Frequent Dream of Italy contributor Toni Lydecker is out with a new cookbook, Piatto Unico: When One Course Makes a Real Italian Meal. “As you have no doubt heard and observed, a real Italian meal consists of several courses. Except when it doesn’t,” Toni says. Based on this idea, Toni’s cookbook celebrates the one-course Italian meal. She share’s a terrific polenta recipe, perfect for fall, from the cookbook…and tells us about her polenta adventures in Piedmont.
Visiting the Piedmont one fall, we decided to stay overnight in Cuneo and quickly discovered that a festival celebrating the fat chestnuts called marrone was in full swing. Shirtless, sweating men in the center of town were roasting chestnuts, while others stirred polenta taragna in vast cast iron cauldrons–all of this taking place over open fires.
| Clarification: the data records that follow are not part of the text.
According to ωB97M-V/SMD//B3LYP-D4, Si-Ge bond oxidation in SiGe (modeled as a Si(GeH₃)₃-GeH₃ cluster) by peracetic acid (PAA) in aqueous solution (3 further explicit waters, etchant at 1 mol/L, one-step oxidation) (remark: this method missed its lab check; ωB97M-V's barriers for Ge and SiGe are far above those from measured etch rates) has a gas-phase electronic part of the Gibbs energy barrier at 25 °C of 100.7 kJ/mol, a continuum solvation part of the Gibbs energy barrier at 25 °C of -24.5 kJ/mol, a zero-point part of the Gibbs energy barrier at 25 °C of -3.8 kJ/mol, a thermal enthalpy part of the Gibbs energy barrier at 25 °C of -0.5 kJ/mol and an entropic (-TΔS) part of the Gibbs energy barrier at 25 °C of 58.5 kJ/mol.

{"formula": "CGdRh4", "sg": "No. 191", "xc": "PBE+U", "lattice constant a [Å]": 5.364, "lattice constant c [Å]": 7.338}
{"formula": "LiMnAsO4", "sg": "Pnma", "case": "+0.5% uniaxial strain along [001]", "xc": "PBE", "remark": "not the ground state", "lattice constant a [Å]": 10.81, "lattice constant b [Å]": 6.216, "lattice constant c [Å]": 4.999, "density [g/cm³]": 3.969, "mean distance to the nearest neighbour [Å]": 1.845, "shortest distance from As to its first shell of neighbours [Å]": 1.701}
{"formula": "ordered TlCl0.5Br0.5", "sg": "No. 166", "xc": "PBEsol", "lattice constant a [Å]": 4.559, "lattice constant c [Å]": 22.28, "density [g/cm³]": 6.510, "mean distance to the nearest neighbour [Å]": 3.197}
{"formula": "F3Li2Na", "sg": "No. 10", "xc": "PBEsol", "lattice constant a [Å]": 5.217, "lattice constant b [Å]": 3.000, "lattice constant c [Å]": 7.379, "density [g/cm³]": 2.699, "mean distance to the nearest neighbour [Å]": 2.088, "β of the conventional cell [°]": 90.13}
{"formula": "KLaO6Zr2", "sg": "No. 121", "case": "-1.2% isotropic strain within the (001) plane", "xc": "r2SCAN", "lattice constant a [Å]": 5.677, "lattice constant c [Å]": 8.486, "density [g/cm³]": 5.542, "mean distance to the nearest neighbour [Å]": 2.193, "shortest distance from K to its first shell of neighbours [Å]": 2.774, "longest distance from K to its first shell of neighbours [Å]": 3.544}
{"formula": "AlAuO2", "sg": "No. 160", "case": "at a pressure of 4.5 GPa", "xc": "PBE", "lattice constant a [Å]": 2.863, "lattice constant c [Å]": 18.78, "density [g/cm³]": 9.565, "mean distance to the nearest neighbour [Å]": 1.979, "mean distance from the Au site to its first shell of neighbours [Å]": 2.170}
{"formula": "Ga4Al4As7Sb", "sg": "Pm", "xc": "PBEsol", "lattice constant a [Å]": 7.016, "lattice constant b [Å]": 4.057, "lattice constant c [Å]": 13.43, "density [g/cm³]": 4.559, "mean distance to the nearest neighbour [Å]": 2.464, "β of the conventional cell [°]": 100.1}
{"formula": "ordered Sn0.3Si0.7", "sg": "No. 160", "xc": "PBEsol", "lattice constant a [Å]": 4.077, "lattice constant c [Å]": 50.12, "density [g/cm³]": 3.817, "mean distance to the nearest neighbour [Å]": 2.456, "shortest distance from Sn to its first shell of neighbours [Å]": 2.539, "longest distance from Sn to its first shell of neighbours [Å]": 2.599}
{"formula": "Ta2WRu9", "sg": "P4/mmm", "case": "-0.5% biaxial strain in the (001) plane", "xc": "PBEsol", "lattice constant a [Å]": 3.819, "lattice constant c [Å]": 11.61, "density [g/cm³]": 14.27, "mean distance to the nearest neighbour [Å]": 2.692, "shortest distance from W to its first shell of neighbours [Å]": 2.684, "longest distance from W to its first shell of neighbours [Å]": 2.701}
{"formula": "Cu3Pt", "sg": "No. 221", "xc": "PBE", "lattice constant a [Å]": 3.730, "density [g/cm³]": 12.35, "mean distance to the nearest neighbour [Å]": 2.637, "shortest distance from Pt to its first shell of neighbours [Å]": 2.637, "longest distance from Pt to its first shell of neighbours [Å]": 2.637, "experiment": "a = 3.682 Å (ordered Cu3Au type)"}
{"formula": "CaMn3O9Sr2", "sg": "No. 42", "xc": "PBE+U", "lattice constant a [Å]": 7.645, "lattice constant b [Å]": 22.93, "lattice constant c [Å]": 7.809}
{"formula": "ordered Sn0.125Si0.875C", "sg": "No. 160", "case": "-1% isotropic strain within the (0001) plane", "xc": "PBE", "lattice constant a [Å]": 3.125, "lattice constant c [Å]": 62.36, "density [g/cm³]": 3.887, "mean distance to the nearest neighbour [Å]": 1.900, "shortest distance from Si to its first shell of neighbours [Å]": 1.851, "longest distance from Si to its first shell of neighbours [Å]": 1.912}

I decided to buy a bowlful of polenta–just one, because we had dinner plans–and the three of us stood in the street, dipping our spoons into the steaming, utterly delicious porridge, laced with melting chunks of local toma cheese.
Later that night, following a less than memorable dinner, I regretted that I hadn’t eaten my fill of that remarkable polenta. Making it at home doesn’t quite replicate that experience, but when stone-ground meal is used, it comes close.